▸ Problem statement
Find the lines of data that contain the string "charge", then list them.

Records from a collection
= Beginning of Section =
Relaxed structures from a DFT study of Sn on Si's site in SiO2 (P3221)

They can include metastable forms and reference structures, such as a clean host or a free molecule. Learned potentials proposed many of the starting structures, and made any amorphous part.

A periodic cell (O108Si53Sn, charge -1, atomic moments summing to 0.7 μB), relaxed in r2SCAN:
162
Lattice="7.3794 -4.2605 -10.8317 0 8.521 -10.8317 7.3794 4.2605 10.8317" pbc="T T T"
O 5.691 3.55 -16.907
O 8.075 5.306 -16.838
Si 6.262 2.186 -16.281
O 7.713 2.4 -15.628
O 7.71 6.462 -14.603
Si 8.724 1.959 -14.452
Si 11.109 6.244 -14.474
Si 6.15 6.422 -14.235
O 8.191 0.588 -13.78
O 10.622 4.882 -13.768
O 5.709 4.978 -13.678
O 8.748 3.102 -13.301
O 11.19 7.39 -13.324
O 6.014 7.567 -13.096
Si 7.241 -0.02 -12.627
Si 9.668 4.247 -12.636
Si 4.759 4.258 -12.589
O 6.29 1.117 -11.985
O 8.724 5.374 -11.979
O 3.768 5.339 -11.929
O 8.178 -0.629 -11.46
O 10.594 3.631 -11.459
O 3.212 7.844 -11.473
O 8.116 7.888 -11.487
O 13.082 7.852 -11.504
O 5.701 3.62 -11.442
Si 6.226 2.233 -10.818
Si 3.723 6.484 -10.78
Si 8.656 6.512 -10.84
O 7.691 2.452 -10.186
O 5.203 6.701 -10.178
O 10.121 6.763 -10.207
O 10.153 1.72 -9.678
O 5.218 1.75 -9.652
O 7.674 6.004 -9.665
O 12.59 6.008 -9.69
O 7.751 -2.47 -9.628
O 2.735 5.96 -9.621
Si 6.278 -2.248 -9.004
Si 3.765 2.002 -9
Si 8.701 1.969 -9.022
Si 1.236 6.121 -9.028
Si 6.217 6.241 -9.013
Si 11.138 6.276 -9.047
O 3.611 8.94 -8.715
O 10.638 4.896 -8.38
O 13.131 9.144 -8.378
O 8.155 9.162 -8.442
O 8.194 0.604 -8.336
O 5.712 4.862 -8.35
O 8.769 3.119 -7.89
O 6.33 7.365 -7.864
O 11.214 7.424 -7.912
O 6.305 -1.125 -7.843
O 3.823 3.126 -7.843
O 1.129 7.098 -7.782
Si 7.255 8.523 -7.251
Sn 2.067 8.791 -7.317
Si 7.232 0.015 -7.173
Si 4.738 4.29 -7.191
Si 9.706 4.25 -7.231
Si 12.192 8.512 -7.222
O 11.193 1.086 -6.595
O 6.277 1.189 -6.6
O 13.668 5.318 -6.609
O 3.806 5.448 -6.589
O 8.777 5.393 -6.581
O 6.325 9.653 -6.588
O 11.294 9.669 -6.542
O 0.811 3.62 -6.081
O 10.631 3.599 -6.077
O 8.228 7.912 -6.104
O 3.3 -0.617 -6.02
O 8.12 -0.546 -5.952
O 5.656 3.666 -6.012
O 3.229 7.988 -5.9
Si 3.807 -2.004 -5.374
Si 11.132 2.207 -5.432
Si 1.331 2.263 -5.391
Si 6.208 2.281 -5.408
Si 8.728 6.531 -5.436
Si 3.753 6.581 -5.414
Si 8.506 -1.928 -5.177
O 10.085 -1.805 -4.797
O 12.584 2.449 -4.772
O 7.671 2.527 -4.771
O 5.266 6.743 -4.833
O 10.191 6.747 -4.793
O 5.242 -1.735 -4.69
O 2.774 2.52 -4.718
O 10.115 1.718 -4.272
O 7.728 6.038 -4.268
O 12.639 5.953 -4.269
O 5.194 10.276 -4.28
O 5.228 1.739 -4.242
O 2.822 5.974 -4.211
O 10.143 10.27 -4.247
Si 6.243 6.243 -3.668
Si 3.784 1.99 -3.568
Si 8.666 1.988 -3.614
Si 13.605 1.984 -3.608
Si 11.192 6.238 -3.627
Si 8.679 10.506 -3.608
O 5.708 4.853 -3.053
O 8.094 0.63 -2.965
O 13.102 0.596 -2.968
O 10.643 4.874 -2.962
O 8.163 9.121 -2.962
O 3.236 0.609 -2.944
O 6.297 7.329 -2.47
O 11.269 7.37 -2.477
O 8.73 11.638 -2.458
O 3.907 3.083 -2.381
O 8.788 3.101 -2.447
O 13.671 3.108 -2.447
Si 2.296 -0.022 -1.787
Si 12.149 -0.027 -1.822
Si 7.165 0.072 -1.76
Si 9.719 4.243 -1.796
Si 4.822 4.293 -1.827
Si 7.214 8.48 -1.819
O 3.86 5.424 -1.198
O 6.235 9.6 -1.2
O 1.375 1.131 -1.14
O 11.243 1.127 -1.15
O 6.379 1.317 -1.127
O 8.778 5.376 -1.143
O 5.85 3.822 -0.669
O 10.664 3.624 -0.637
O 8.138 7.862 -0.645
Si 1.371 2.265 0.015
Si 11.206 2.251 0.012
Si 6.376 2.457 0.007
Si 3.767 6.513 -0.007
Si 8.671 6.495 0.019
Si 6.217 10.724 -0.037
O 2.856 2.509 0.593
O 12.675 2.494 0.632
O 7.863 2.635 0.613
O 7.695 10.9 0.561
O 10.124 6.743 0.673
O 5.218 6.766 0.652
O 10.237 1.756 1.212
O 5.412 2.022 1.2
O 7.659 5.974 1.17
Si 3.891 1.941 1.733
Si 8.761 2.02 1.812
Si 6.194 6.197 1.81
O 8.076 8.928 2.308
O 5.637 4.802 2.389
O 10.642 4.872 2.476
O 3.813 3.008 2.98
O 8.813 3.083 3.027
O 6.257 7.239 3.045
Si 4.73 4.184 3.584
Si 7.213 8.428 3.58
Si 9.733 4.248 3.654
O 8.793 5.381 4.3
O 5.706 3.626 4.749
Si 6.217 2.243 5.403
O 7.669 2.482 6.066
O 7.689 6.029 6.589

A periodic cell (O48Si23Sn, charge -2), relaxed in r2SCAN:
72
Lattice="-4.9196 -8.521 0 -9.8392 0 0 0 0 -10.8317" pbc="T T T"
Si -6.053 -2.118 -10.828
Si -10.959 -1.961 -10.777
Si -13.268 -6.319 -10.617
O -11.897 -5.271 -10.419
O -4.599 -1.89 -10.151
O -9.477 -1.79 -10.199
O -7.155 -5.922 -10.09
O -9.641 -6.715 -9.773
O -7.076 -2.641 -9.7
O -4.702 -6.682 -9.619
O -2.104 -2.438 -9.59
O -12.267 -7.375 -9.528
Si -11.132 -6.232 -9.346
Si -6.105 -6.43 -8.955
Si -8.518 -2.351 -8.999
Si -3.585 -2.309 -8.97
O -9.139 -3.783 -8.508
O -6.684 -7.805 -8.318
O -4.062 -3.675 -8.264
O -10.97 -5.498 -7.89
O -6.043 -5.316 -7.772
O -8.441 -1.378 -7.766
O -3.537 -1.164 -7.835
Sn -11.865 -8.513 -7.385
Si -9.999 -4.361 -7.272
Si -2.603 -0.036 -7.171
Si -5.066 -4.214 -7.104
O -13.367 -7.243 -6.723
O -10.889 -3.218 -6.551
O -5.953 -3.001 -6.512
O -8.497 -7.521 -6.417
O -9.006 -4.968 -6.145
O -1.618 -0.701 -6.077
O -4.194 -4.836 -5.894
Si -13.431 -6.301 -5.467
Si -8.512 -6.294 -5.376
Si -10.903 -2.064 -5.414
O -6.724 -0.649 -5.405
Si -6.067 -2.06 -5.172
O -7.025 -6.092 -4.796
O -11.982 -6.049 -4.763
O -9.442 -1.827 -4.793
O -4.551 -1.942 -4.604
O -4.562 -6.864 -4.274
O -9.498 -6.643 -4.153
O -2.045 -2.526 -4.205
O -7.027 -2.837 -4.098
Si -6 -6.572 -3.636
Si -10.999 -6.492 -3.572
Si -8.468 -2.306 -3.592
Si -3.484 -2.358 -3.49
O -6.538 -7.936 -2.952
O -9.14 -3.611 -2.934
O -11.39 -7.864 -2.845
O -3.924 -3.735 -2.791
O -5.945 -5.416 -2.526
O -8.375 -1.118 -2.494
O -11.015 -5.331 -2.445
O -3.435 -1.182 -2.369
Si -7.462 -8.508 -1.76
Si -10.075 -4.216 -1.78
Si -7.457 -0.005 -1.753
Si -4.992 -4.372 -1.743
O -8.383 -7.328 -1.161
O -5.961 -3.203 -1.182
O -10.963 -3.027 -1.157
O -13.265 -7.379 -1.073
O -9.077 -4.842 -0.676
O -6.521 -0.742 -0.667
O -1.631 -0.551 -0.552
O -4.248 -5.05 -0.54
Si -8.543 -6.203 -0.005

A periodic cell (O108Si53Sn, charge -2), relaxed in r2SCAN:
162
Lattice="7.3794 -4.2605 -10.8317 0 8.521 -10.8317 7.3794 4.2605 10.8317" pbc="T T T"
O 8.74 5.588 -17.553
O 5.747 3.607 -16.904
Si 6.299 2.22 -16.284
O 7.741 2.375 -15.605
O 7.715 6.019 -15.098
Si 6.269 6.244 -14.456
Si 8.723 1.883 -14.414
Si 11.117 6.307 -14.44
O 5.751 4.857 -13.806
O 8.073 0.586 -13.724
O 10.655 4.945 -13.728
O 8.823 3.08 -13.319
O 6.312 7.368 -13.288
O 11.168 7.439 -13.276
Si 4.816 4.228 -12.651
Si 7.165 -0.067 -12.557
Si 9.689 4.257 -12.65
O 3.857 5.346 -12.017
O 8.709 5.371 -11.998
O 6.199 1.094 -11.949
O 3.291 7.829 -11.56
O 5.739 3.622 -11.472
O 10.605 3.67 -11.45
O 8.153 7.887 -11.47
O 13.07 7.9 -11.483
O 8.055 -0.696 -11.422
Si 3.754 6.47 -10.854
Si 6.215 2.228 -10.81
Si 8.665 6.493 -10.837
O 7.691 2.437 -10.197
O 5.211 6.712 -10.187
O 10.123 6.744 -10.191
O 7.603 -2.354 -9.686
O 10.174 1.798 -9.654
O 2.735 5.941 -9.73
O 7.668 5.992 -9.666
O 12.595 6.024 -9.682
O 5.216 1.813 -9.608
Si 6.21 -2.181 -8.988
Si 3.75 2.042 -8.987
Si 8.702 1.967 -9.027
Si 1.286 6.208 -9.028
Si 6.209 6.236 -9.015
Si 11.145 6.262 -9.033
O 10.623 4.877 -8.393
O 8.149 9.137 -8.364
O 13.039 9.202 -8.379
O 8.2 0.6 -8.344
O 5.681 4.871 -8.344
O 8.739 3.118 -7.881
O 6.322 7.351 -7.854
O 11.228 7.377 -7.867
O 6.247 -1.087 -7.788
O 3.786 3.158 -7.82
O 1.329 7.212 -7.819
Sn 2.842 8.573 -7.406
Si 7.228 0.032 -7.174
Si 9.688 4.246 -7.239
Si 4.713 4.316 -7.168
Si 7.231 8.499 -7.196
Si 12.177 8.515 -7.21
O 11.197 1.114 -6.611
O 6.296 1.243 -6.63
O 8.764 5.389 -6.577
O 13.692 5.371 -6.632
O 3.797 5.477 -6.545
O 6.303 9.621 -6.52
O 11.209 9.61 -6.515
O 3.255 -0.641 -6.066
O 0.81 3.632 -6.098
O 10.631 3.619 -6.087
O 8.194 7.886 -6.051
O 5.652 3.694 -6.001
O 8.1 -0.508 -5.93
Si 8.687 -1.977 -5.479
Si 3.77 -2.014 -5.392
Si 11.149 2.232 -5.448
= End of Section =
▸ Solved exercise
A periodic cell (O108Si53Sn, charge -1, atomic moments summing to 0.7 μB), relaxed in r2SCAN:
A periodic cell (O48Si23Sn, charge -2), relaxed in r2SCAN:
A periodic cell (O108Si53Sn, charge -2), relaxed in r2SCAN:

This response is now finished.